- _About this exercise_:
For each statement, say yes or no to whether it agrees with the passage on identity-concealed authenticated encryption, and quote the words of the passage that decide it. 1. The security of the scheme rests on the Ring Learning with Errors assumption. 2. The scheme is presented in the symmetric-key setting. 3. Three concrete choices of parameters are provided.

- _Excerpted passage_:
.....
Authenticated encryption (AE) is very suitable for a resources constrained environment for it needs less computational costs and AE has become one of the important technologies of modern communication security. Identity concealment is one of research focuses in design and analysis of current secure transport protocols (such as TLS1.3 and Google’s QUIC). In this paper, we present a provably secure identity-concealed authenticated encryption in the public-key setting over ideal lattices, referred to as RLWE-ICAE. Our scheme can be regarded as a parallel extension of higncryption scheme proposed by Zhao (CCS 2016), but in the lattice-based setting. RLWE-ICAE can be viewed as a monolithic integration of public-key encryption, key agreement over ideal lattices, identity concealment and digital signature. The security of RLWE-ICAE is directly relied on the Ring Learning with Errors (RLWE) assumption. Two concrete choices of parameters are provided in the end.
.....
- _Extracted information_:
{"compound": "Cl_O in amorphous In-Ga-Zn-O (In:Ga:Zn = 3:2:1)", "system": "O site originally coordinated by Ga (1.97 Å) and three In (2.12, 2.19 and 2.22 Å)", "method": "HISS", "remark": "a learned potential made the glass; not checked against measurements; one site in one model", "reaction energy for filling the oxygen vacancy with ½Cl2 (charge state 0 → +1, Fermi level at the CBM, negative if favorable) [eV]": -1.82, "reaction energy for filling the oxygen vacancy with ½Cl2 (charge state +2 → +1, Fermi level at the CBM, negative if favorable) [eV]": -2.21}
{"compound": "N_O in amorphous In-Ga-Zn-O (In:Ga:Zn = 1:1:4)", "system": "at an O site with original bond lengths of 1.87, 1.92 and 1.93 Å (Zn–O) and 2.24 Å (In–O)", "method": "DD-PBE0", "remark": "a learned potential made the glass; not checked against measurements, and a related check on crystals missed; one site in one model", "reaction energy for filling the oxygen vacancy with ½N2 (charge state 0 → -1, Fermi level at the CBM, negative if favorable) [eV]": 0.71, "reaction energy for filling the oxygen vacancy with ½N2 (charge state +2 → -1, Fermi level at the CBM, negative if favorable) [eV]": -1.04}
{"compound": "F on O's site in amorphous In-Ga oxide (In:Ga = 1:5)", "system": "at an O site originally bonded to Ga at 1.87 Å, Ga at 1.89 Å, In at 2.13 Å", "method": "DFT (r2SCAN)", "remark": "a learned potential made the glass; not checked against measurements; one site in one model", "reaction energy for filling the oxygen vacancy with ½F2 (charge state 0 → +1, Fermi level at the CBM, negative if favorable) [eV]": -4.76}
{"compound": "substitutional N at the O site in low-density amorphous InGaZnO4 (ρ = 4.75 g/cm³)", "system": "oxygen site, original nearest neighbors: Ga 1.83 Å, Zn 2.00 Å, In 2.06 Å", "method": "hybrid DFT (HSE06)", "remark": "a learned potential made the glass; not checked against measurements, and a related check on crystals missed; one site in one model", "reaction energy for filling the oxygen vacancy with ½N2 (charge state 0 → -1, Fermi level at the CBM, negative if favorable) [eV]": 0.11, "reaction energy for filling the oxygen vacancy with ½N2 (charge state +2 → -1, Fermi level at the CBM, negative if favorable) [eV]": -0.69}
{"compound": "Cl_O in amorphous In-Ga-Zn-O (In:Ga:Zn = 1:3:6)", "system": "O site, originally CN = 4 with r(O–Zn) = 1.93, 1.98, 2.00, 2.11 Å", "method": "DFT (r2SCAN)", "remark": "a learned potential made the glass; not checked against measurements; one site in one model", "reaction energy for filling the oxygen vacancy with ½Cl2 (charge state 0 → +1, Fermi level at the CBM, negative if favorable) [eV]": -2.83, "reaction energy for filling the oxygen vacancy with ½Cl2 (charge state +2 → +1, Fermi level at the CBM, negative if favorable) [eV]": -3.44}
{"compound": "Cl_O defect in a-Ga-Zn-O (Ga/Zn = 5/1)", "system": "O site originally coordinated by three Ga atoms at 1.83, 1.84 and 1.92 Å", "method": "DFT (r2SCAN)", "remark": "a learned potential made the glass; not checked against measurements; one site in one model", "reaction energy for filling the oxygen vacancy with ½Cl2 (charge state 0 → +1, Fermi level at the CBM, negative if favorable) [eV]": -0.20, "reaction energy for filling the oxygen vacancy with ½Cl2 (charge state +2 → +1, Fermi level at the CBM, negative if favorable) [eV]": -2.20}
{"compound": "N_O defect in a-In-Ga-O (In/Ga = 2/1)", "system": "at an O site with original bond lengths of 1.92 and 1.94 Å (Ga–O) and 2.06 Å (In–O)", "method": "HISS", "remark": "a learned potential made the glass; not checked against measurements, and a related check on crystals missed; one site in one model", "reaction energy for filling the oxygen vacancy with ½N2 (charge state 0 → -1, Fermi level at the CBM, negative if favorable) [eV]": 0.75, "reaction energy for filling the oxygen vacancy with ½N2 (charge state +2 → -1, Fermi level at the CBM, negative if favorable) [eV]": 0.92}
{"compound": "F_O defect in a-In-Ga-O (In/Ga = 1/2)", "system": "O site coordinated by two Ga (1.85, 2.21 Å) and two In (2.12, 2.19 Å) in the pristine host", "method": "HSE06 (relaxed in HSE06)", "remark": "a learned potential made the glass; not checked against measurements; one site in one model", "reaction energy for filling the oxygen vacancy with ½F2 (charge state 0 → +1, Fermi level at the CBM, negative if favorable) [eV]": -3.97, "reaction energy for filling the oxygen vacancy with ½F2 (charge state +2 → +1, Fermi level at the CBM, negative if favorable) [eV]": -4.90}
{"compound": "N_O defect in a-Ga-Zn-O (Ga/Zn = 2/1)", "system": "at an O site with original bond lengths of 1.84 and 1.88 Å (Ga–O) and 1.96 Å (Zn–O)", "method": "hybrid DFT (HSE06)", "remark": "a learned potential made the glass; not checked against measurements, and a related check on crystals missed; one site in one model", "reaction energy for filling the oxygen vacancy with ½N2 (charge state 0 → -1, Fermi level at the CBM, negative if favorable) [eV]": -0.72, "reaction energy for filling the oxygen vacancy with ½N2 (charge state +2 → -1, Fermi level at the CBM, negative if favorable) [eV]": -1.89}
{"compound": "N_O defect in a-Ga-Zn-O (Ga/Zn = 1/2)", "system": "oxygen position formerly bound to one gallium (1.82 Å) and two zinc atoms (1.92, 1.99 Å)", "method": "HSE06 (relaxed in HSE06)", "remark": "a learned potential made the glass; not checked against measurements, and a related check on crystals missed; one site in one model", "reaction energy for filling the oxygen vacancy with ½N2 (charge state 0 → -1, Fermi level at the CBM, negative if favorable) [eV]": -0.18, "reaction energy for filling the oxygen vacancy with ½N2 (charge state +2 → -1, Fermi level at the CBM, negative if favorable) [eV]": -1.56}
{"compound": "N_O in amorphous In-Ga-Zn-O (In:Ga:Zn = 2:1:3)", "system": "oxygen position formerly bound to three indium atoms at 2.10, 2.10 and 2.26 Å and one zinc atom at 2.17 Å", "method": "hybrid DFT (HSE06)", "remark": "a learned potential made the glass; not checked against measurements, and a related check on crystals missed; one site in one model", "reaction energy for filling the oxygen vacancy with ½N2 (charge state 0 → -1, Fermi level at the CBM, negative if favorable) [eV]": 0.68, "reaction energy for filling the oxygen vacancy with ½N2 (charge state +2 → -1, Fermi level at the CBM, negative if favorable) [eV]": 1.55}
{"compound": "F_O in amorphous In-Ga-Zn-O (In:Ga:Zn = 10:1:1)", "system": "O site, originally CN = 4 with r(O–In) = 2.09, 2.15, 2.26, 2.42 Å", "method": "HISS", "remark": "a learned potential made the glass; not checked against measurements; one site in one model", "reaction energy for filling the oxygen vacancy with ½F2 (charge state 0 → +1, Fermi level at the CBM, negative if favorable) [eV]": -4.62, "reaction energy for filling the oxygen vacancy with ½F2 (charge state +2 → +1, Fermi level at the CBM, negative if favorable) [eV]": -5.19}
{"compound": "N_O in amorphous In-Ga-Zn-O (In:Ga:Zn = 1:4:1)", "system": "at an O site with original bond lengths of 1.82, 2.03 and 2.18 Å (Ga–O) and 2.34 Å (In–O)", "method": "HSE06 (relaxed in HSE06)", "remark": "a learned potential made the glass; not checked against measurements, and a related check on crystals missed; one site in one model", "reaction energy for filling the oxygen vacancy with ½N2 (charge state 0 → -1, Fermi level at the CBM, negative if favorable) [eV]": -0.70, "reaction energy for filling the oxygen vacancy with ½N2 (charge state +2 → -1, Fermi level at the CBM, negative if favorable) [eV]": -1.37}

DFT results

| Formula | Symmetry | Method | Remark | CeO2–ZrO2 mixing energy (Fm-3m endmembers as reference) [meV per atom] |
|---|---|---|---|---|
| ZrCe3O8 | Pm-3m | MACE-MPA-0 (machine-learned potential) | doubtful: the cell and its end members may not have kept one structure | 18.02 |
.....
- _Result for this exercise_:
1. Yes: "The security of RLWE-ICAE is directly relied on the Ring Learning with Errors (RLWE) assumption."
2. No: "in the public-key setting over ideal lattices"
3. No: "Two concrete choices of parameters are provided in the end."